What gives Rollins a competitive advantage?
Which moat layers reinforce one another?
The Orkin name improves awareness and lead generation, while regional brands preserve local credibility. Route density lowers service cost and can improve response times. Training helps standardize technical quality and safety. BOSS and InSite support routing, payment, reporting, and customer communication. Recurring contracts create repeat visits that deepen route density, and scale provides funds for marketing, technology, and acquisitions. Each layer is useful by itself; together they are harder for a small operator to replicate.
Who are the main competitors, and where is the pressure strongest?
| Competitive group | Examples named in filings | Where competition occurs | Rollins response |
|---|---|---|---|
| Large global operators | Rentokil, Ecolab, Anticimex | National accounts, commercial capabilities, brand spending, technology, and acquisition pricing | Multi-brand reach, route density, technical training, and disciplined capital allocation |
| Regional and local firms | Numerous private operators | Local relationships, price, speed, and specialist knowledge | Local brand preservation plus parent-company systems, marketing, and procurement |
| Do-it-yourself substitutes | Consumer pest-control products | Simple infestations and price-sensitive households | Professional expertise, guarantees, recurring prevention, safety, and convenience |
| Customer bargaining power | Residential churn and large commercial procurement | Price increases, service frequency, contract renewal, and account consolidation | Customer experience, reporting, cross-selling, and proximity through dense routes |
The weakness in the industry structure is clear: the 2025 filing describes fragmented markets and low barriers to entry.

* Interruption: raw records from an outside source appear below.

# Values estimated by a neural network for real and hypothetical materials (not simulated directly)

Within ML-r2SCAN+rVV10, melt-quenched amorphous 70.2La2O3–24.6ZrO2–5.3Ga2O3 (mol%) (remark: a learned potential made the glass) is found to have a cation coordination number (mean) of 6.33.
Within ML-r2SCAN, NbIn5Al [No. 10] is found to have a product of resistivity and mean free path of 19.3 ×10⁻¹⁶ Ω m².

Estimates, from a fitted model

# ML-estimated band gap energy [eV]; ML-estimated melting temperature T_m [kelvin]; ML-estimated volume per atom [Å³]
Ca2HfWO6 1.27 2311 12.34
Cu1.7Ag0.3ZnSnS4 (space group I-4) 1.48 1244 20.4
ClH2In2P 2.33 521 20.6
Bi3GaSn2Se8 0.67 930 27.3
Rb2Na4Co1.75Mg0.25O5 1.71 1128 16.58
Pr2Ni3B4Te12 0.44 1168 24.4
Lu4Gd3Sr6In3S21 2.65 1663 23.6
Ba4Ga1.8Cr0.2O7 2.84 1822 17.43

Machine-learning estimates (not first-principles results)

We ran ML-r²SCAN on Ga dissolved in Co at 500 K and found that its GB segregation free energy is -0.20 eV.
We ran ML-r²SCAN on N dissolved in Rh at 600 K and found that its GB segregation free energy is -0.90 eV.
We ran ML-r²SCAN on V dissolved in W at 650 K and found that its GB segregation free energy is -0.17 eV.
We ran ML-r²SCAN on Ga dissolved in Co at 850 K and found that its GB segregation free energy is -0.20 eV.
We ran ML-r²SCAN on Os dissolved in Pt at 400 K and found that its GB segregation free energy is 0.00 eV.
We ran ML-r²SCAN on Be dissolved in Ni at 400 K and found that its GB segregation free energy is -0.40 eV.
We ran ML-r²SCAN on As dissolved in Ir at 400 K and found that its GB segregation free energy is -1.17 eV.
We ran ML-r²SCAN on H dissolved in Cu at 800 K and found that its GB segregation free energy is -0.20 eV.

# Neural-network predictions for possibly hypothetical materials (not calculations)

formula & symmetry & case & theory & remark & trap level E$_{t}$ − E$_{v}$ (0/-) [eV] \\
\hline
BiOAt & P4/nmm & Pd-for-Bi substitution ($\mathrm{Pd_{Bi}}$) & ML-DD-RSH-CAM & further charges may be stable & 0.36 \\
PbS & Fm$\bar{3}$m & N-for-S substitution ($\mathrm{N_{S}}$) & ML-r²SCAN+rVV10 with HSE06 band edges & further charges may be stable & 0.00 \\
NaCuHfS$_{3}$ & Cmcm & vacant Na site ($\mathrm{Va_{Na}}$) & ML-HSE06 hybrid DFT & further charges may be stable & 0.00 \\
Ca$_{2}$HoZr$_{2}$AsO$_{10}$ & P6$_{3}$/mmc & vacant As site ($\mathrm{Va_{As}}$) & ML-HSE06 hybrid DFT & further charges may be stable; 4f levels left out & 1.69 \\
Mg2ThSi8O20 & I422 & La on Th's site & ML-HSE06 hybrid DFT & further charges may be stable & 1.19 \\
Ca$_{2}$SiSe$_{4}$ & Pnma & Ta-for-Si substitution ($\mathrm{Ta_{Si}}$) & ML-r²SCAN+rVV10 with HSE06 band edges & further charges may be stable & 3.01 \\
SiP$_{2}$O$_{7}$ & P6$_{3}$/m & Sb-for-Si substitution ($\mathrm{Sb_{Si}}$) & ML-r²SCAN with HSE06 band edges & further charges may be stable & 4.52 \\
Na$_{3}$SbO$_{3}$ & I$\bar{4}$3m & Ce-for-Na substitution ($\mathrm{Ce_{Na}}$) & ML-r²SCAN with HSE06 band edges & further charges may be stable & 3.24 \\
Mg$_{2}$PN$_{3}$ & Cmc2$_{1}$ & Mo-for-Mg substitution ($\mathrm{Mo_{Mg}}$) & ML-DD-RSH-CAM & further charges may be stable & 4.88 \\
AgBiGe$_{2}$O$_{6}$ & C2/c & Al-for-Ge substitution ($\mathrm{Al_{Ge}}$) & ML-r²SCAN with HSE06 band edges & further charges may be stable & 0.91 \\
ordered Mg$_{0.75}$Zn$_{0.25}$O & Pm$\bar{3}$m & Cl-for-O substitution ($\mathrm{Cl_{O}}$) & ML-HSE06 hybrid DFT & further charges may be stable & 4.44 \\
Sr4ZrN4 & P-1 & Y on Sr's site & ML-r²SCAN with HSE06 band edges & further charges may be stable & 2.20 \\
## MgNaBr$_3$ (#62), (0 0 1) surface
ML-r2SCAN meta-GGA results
surface energy: 0.21 J/m²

A fitted model's guesses for real and hypothetical materials (not calculations)

amorphous indium gallium hafnium oxide (Ga/(In+Ga+Hf) = 0.11, Hf/(In+Ga+Hf) = 0.1) | ML-r²SCAN+rVV10 (remark: a learned potential made the glass) | Young's modulus: 113 GPa
amorphous Ti59Si41 oxynitride with 19% N | ML-r²SCAN+rVV10 (remark: a learned potential made the glass) | Young's modulus: 114 GPa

Rollins therefore cannot rely on scarcity alone. It must continuously earn retention through service quality, technician availability, pricing discipline, and fast local response.

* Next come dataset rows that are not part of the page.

# A fitted model's guesses for real and hypothetical materials

When the (130) surface of Sc6Ni5Ge in Cmmm is calculated with ML-RPBE, the ΔE_H (RPBE) is -0.75 eV.

When the Ba21Y3In16Si8Ge8(001) surface in P4/nmm is calculated with ML-BEEF-vdW, on RPBE's structures, the energy of adsorption E_ad of sulfur at the BEEF-vdW level is -2.06 eV.

When the Ba2Ge3(103) surface in Cmcm is calculated with ML-RPBE, the ΔE_H (RPBE) is 0.00 eV.

When the SrMgAg(101) surface in Pnma is calculated with ML-r²SCAN, the energy of hydrogen adsorption with the regularized-restored SCAN (r²SCAN) functional is -0.58 eV.

We ran an ML model of the study of adsorption in HSE06 (starting from r²SCAN's structures) on the Th4AuCu3(001) surface in Pmm2 and found that its HSE06 adsorption energy of H is -0.72 eV.

When the Hf3Fe5CoSiGe4(103) surface in I4mm is calculated with ML-RPBE, the RPBE E_ad(CO) is -1.81 eV.

We ran an ML model of the study of adsorption in HSE06+D4 (starting from r²SCAN's structures) on the BiHg4GaS6(10-1) surface in C2 and found that its adsorption energy E_ads of CO calculated using HSE06 with the D4 dispersion correction is -0.32 eV.

We ran ML-RPBE on the Te3Ca(001) surface in P42/n and found that its ΔE_C (RPBE) is 4.35 eV.

We ran an ML model of the study of adsorption in HSE06 (starting from r²SCAN's structures) on the (010) surface of CaTbGe3 in Pmmn and found that its HSE06 adsorption energy of H is -0.03 eV.

We ran ML-RPBE on the La3NiSn2(112) surface in Pnma and found that its RPBE E_ad(OH) is -2.06 eV.

When the (001) surface of YCo2Ge in Pmma is calculated with ML-r²SCAN, the energy of hydrogen adsorption with the regularized-restored SCAN (r²SCAN) functional is -0.38 eV.

When the (101) surface of CaAg3 in I-4m2 is calculated with an ML model of the study of adsorption in HSE06+D4 (starting from r²SCAN's structures), the H adsorption energy (HSE06+D4) is -0.31 eV.

When the MgAuS(100) surface in F-43m is calculated with an ML model of the study of adsorption in HSE06 (starting from r²SCAN's structures), the HSE06 adsorption energy of H is -0.13 eV.

We ran an ML model of the study of adsorption in HSE06 (starting from r²SCAN's structures) on the Co4Ge3S5(010) surface in Pca21 and found that its HSE06 adsorption energy of H is -0.29 eV.

We ran an ML model of the study of adsorption in HSE06 (starting from r²SCAN+rVV10's structures) on the FrPdTe(001) surface in Cmce and found that its CO adsorption energy (HSE06) is -0.34 eV.

When the TiGeO4(100) surface in I41/a is calculated with ML-RPBE, the ΔE_O (RPBE) is 3.11 eV.

When the TmTh2Ta6Re8Si10(100) surface in I4mm is calculated with ML-RPBE, the ΔE_N (RPBE) is -1.84 eV.

When the MnPdAs6(001) surface in C2/m is calculated with an ML model of the study of adsorption in HSE06+D4 (starting from r²SCAN+rVV10's structures), the adsorption energy E_ads of CO calculated using HSE06 with the D4 dispersion correction is -0.60 eV.

We ran ML-r²SCAN on the Ir2PdZn8(110) surface in Immm and found that its energy of fluorine adsorption with the regularized-restored SCAN (r²SCAN) functional is -0.88 eV.

When the MgIrAl5(001) surface in P4/mmm is calculated with ML-RPBE, the ΔE_H (RPBE) is -0.19 eV.

We ran ML-RPBE on the La3Hf4N3(10-10) surface in P3 and found that its ΔE_Cl (RPBE) is -2.94 eV.

We ran an ML model of the study of adsorption in HSE06+D4 (starting from r²SCAN+rVV10's structures) on the AlSb2Pt(01-12) surface in P3121 and found that its Cl adsorption energy (HSE06+D4) is -1.36 eV.

When the (110) surface of GdBiCr2O6 in Pmn21 is calculated with an ML model of the study of adsorption in HSE06 (starting from r²SCAN's structures), the HSE06 adsorption energy of F is -0.76 eV.

We ran an ML model of the study of adsorption in HSE06+D4 (starting from r²SCAN+rVV10's structures) on the (10-1) surface plane of lithium metathiogermanate (Li2GeS3) in Cc and found that its adsorption energy E_ads of CO calculated using HSE06 with the D4 dispersion correction is -0.38 eV.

How financially strong is Rollins?
What does the annual baseline say about earnings quality?
The 2025 annual results show a high-margin, cash-generative service company with limited maintenance capital spending relative to revenue. Operating margin was 19.3%. Operating cash flow reached $678.1 million, and capital expenditures were $28.1 million, producing $650.0 million of company-defined free cash flow. Free cash flow conversion was 123.4% of net income. The calculation is straightforward: operating cash flow minus capital expenditures. The important caveat is that this measure does not subtract acquisitions, dividends, debt service, or other contractual uses of cash.

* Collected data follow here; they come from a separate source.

Estimates, from a fitted model

# ML-estimated Debye temperature Θ_D [kelvins]; ML-estimated melting temperature [K]
Cr$_{1.089}$Sn$_{0.121}$Te$_{2}$ (P-3) is 188, 1186
Sb$_{7}$W$_{3}$ is 269, 1544
Ni$_{0.85}$V$_{1.7}$Ta$_{0.3}$Se$_{4}$ is 267, 1359
SrCu$_{2}$As$_{1.8}$Sb$_{0.2}$ is 238, 1266
BaCo$_{2}$Sb$_{2}$ is 247, 1384
CuSe$_{3}$O$_{8}$ (P4$_{2}$/m) is 261, 680
Zr$_{4}$V$_{2}$O is 293, 1734
Ca$_{2}$InSbO$_{6}$ is 508, 2204
HfNbLi is 244, 1480
GdCoC$_{5}$ is 454, 1864
SrNiS$_{2}$ is 333, 1490
Zn$_{2}$AlTa$_{5}$ is 308, 1956
CeSi$_{2}$Mo$_{2}$N is 419, 2034
TaPdSr5 (Cmcm) is 155, 986
BaGdRbTe$_{3}$ is 153, 1490
CuNdTe$_{4}$ is 198, 1226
Neural-network predictions (not calculations)

[ML-DFT (r2SCAN)] Pd4SrSi2 (P42/mnm, #136): resistivity times mean free path = 14.2 ×10⁻¹⁶ Ω m²
[ML-DFT (r2SCAN)] Pt8IrZn3Ca9Sr3 (P-42m, #111): resistivity times mean free path = 36.1 ×10⁻¹⁶ Ω m²
[ML-DFT (r2SCAN)] PtRhLa (Imma, #74): resistivity times mean free path = 14.8 ×10⁻¹⁶ Ω m²
[ML-DFT (r2SCAN)] Fe3Pd4Ru4 (Immm): resistivity times mean free path = 11.8 ×10⁻¹⁶ Ω m²
[ML-DFT (r2SCAN)] AgIr3Y4 (R-3m, #166): resistivity times mean free path = 14.9 ×10⁻¹⁶ Ω m²
[ML-DFT (r2SCAN)] GaZnLa (Pnma, #62): resistivity times mean free path = 46.3 ×10⁻¹⁶ Ω m²
[ML-DFT (r2SCAN)] Au8Pd4Ni3 (Ibam, #72): resistivity times mean free path = 14.4 ×10⁻¹⁶ Ω m²
[ML-DFT (r2SCAN)] ZnIr2Os (P4/mmm, #123): resistivity times mean free path = 7.5 ×10⁻¹⁶ Ω m²
[ML-DFT (r2SCAN)] CaMg3Rh4 (I4/mmm): resistivity times mean free path = 10.3 ×10⁻¹⁶ Ω m²
[ML-DFT (r2SCAN)] Ti2Ni3Ga3 (Pmmm): resistivity times mean free path = 13.9 ×10⁻¹⁶ Ω m²
[ML-DFT (r2SCAN)] SnTi3Se6 (R-3): resistivity times mean free path = 39.7 ×10⁻¹⁶ Ω m²
[ML-DFT (r2SCAN)] Pb4Sn2F (I4/mmm): resistivity times mean free path = 19.1 ×10⁻¹⁶ Ω m²
[ML-DFT (r2SCAN)] Pd2Sc3Ge4 (C2/m, #12): resistivity times mean free path = 23.3 ×10⁻¹⁶ Ω m²
[ML-DFT (r2SCAN)] Au5Fe (P-62m, #189): resistivity times mean free path = 14.4 ×10⁻¹⁶ Ω m²
[ML-DFT (r2SCAN)] Sn3Tc3ReInY4 (P4/mmm, #123): resistivity times mean free path = 23.9 ×10⁻¹⁶ Ω m²
[ML-DFT (r2SCAN)] Mo2YGe2C (P4/mmm, #123): resistivity times mean free path = 15.6 ×10⁻¹⁶ Ω m²
[ML-DFT (r2SCAN)] Ir2Fe4Ga2Al9Y6 (P-42m, #111): resistivity times mean free path = 35.6 ×10⁻¹⁶ Ω m²
[ML-DFT (r2SCAN)] Sn2NiSc8 (C2/m, #12): resistivity times mean free path = 34.5 ×10⁻¹⁶ Ω m²
[ML-DFT (r2SCAN)] Au8Ni2Al (C2/m, #12): resistivity times mean free path = 12.7 ×10⁻¹⁶ Ω m²
[ML-DFT (r2SCAN)] PtPd4Ca2Si3 (P-4m2, #115): resistivity times mean free path = 12.1 ×10⁻¹⁶ Ω m²
[ML-DFT (r2SCAN)] In5Ru6Nb (Cmm2, #35): resistivity times mean free path = 15.2 ×10⁻¹⁶ Ω m²
[ML-DFT (r2SCAN)] Ag4NiY2As3 (P-4m2, #115): resistivity times mean free path = 29.0 ×10⁻¹⁶ Ω m²
[ML-DFT (r2SCAN)] Ca4La3MgNi6Sn5 (Cmcm): resistivity times mean free path = 28.6 ×10⁻¹⁶ Ω m²
[ML-DFT (r2SCAN)] Cu2PdAuSe6 (C2/m): resistivity times mean free path = 28.6 ×10⁻¹⁶ Ω m²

| Financial item | FY2025 | Analytical meaning |
|---|---|---|
| Operating margin | 19.3% | Healthy service economics, though margin can move with labor, claims, fleet, marketing, and acquisition amortization. |
| Operating cash flow | $678.1M | The recurring route base converts accounting earnings into cash. |
| Capital expenditures | $28.1M | Approximately 0.7% of FY2025 revenue, supporting the capital-light characterization. |
| Acquisition spending | $309.5M | Growth investment was much larger than maintenance capex; acquisition returns are therefore central to value creation. |
| Cash dividends | $327.9M | A substantial recurring capital return competes with M&A and debt reduction for cash. |
| Targeted share repurchase | $200.0M | Completed alongside a 2025 secondary sale by significant shareholders rather than through routine open-market repurchases. |
How should debt and liquidity be interpreted?
At March 31, 2026, Rollins held $116.5 million of cash, $163.9 million of short-term commercial paper, and $500.0 million principal amount of 5.25% senior notes due in 2035. The company reported a 0.9x leverage ratio under its adjusted net debt-to-EBITDAR definition. This is not a distressed balance sheet, but it is more leveraged than an entirely debt-free compounder. The debt platform supports acquisitions, so the relevant questions are whether acquired cash flows arrive on schedule, whether interest expense remains covered, and whether management preserves flexibility through the seasonal peak and acquisition cycle.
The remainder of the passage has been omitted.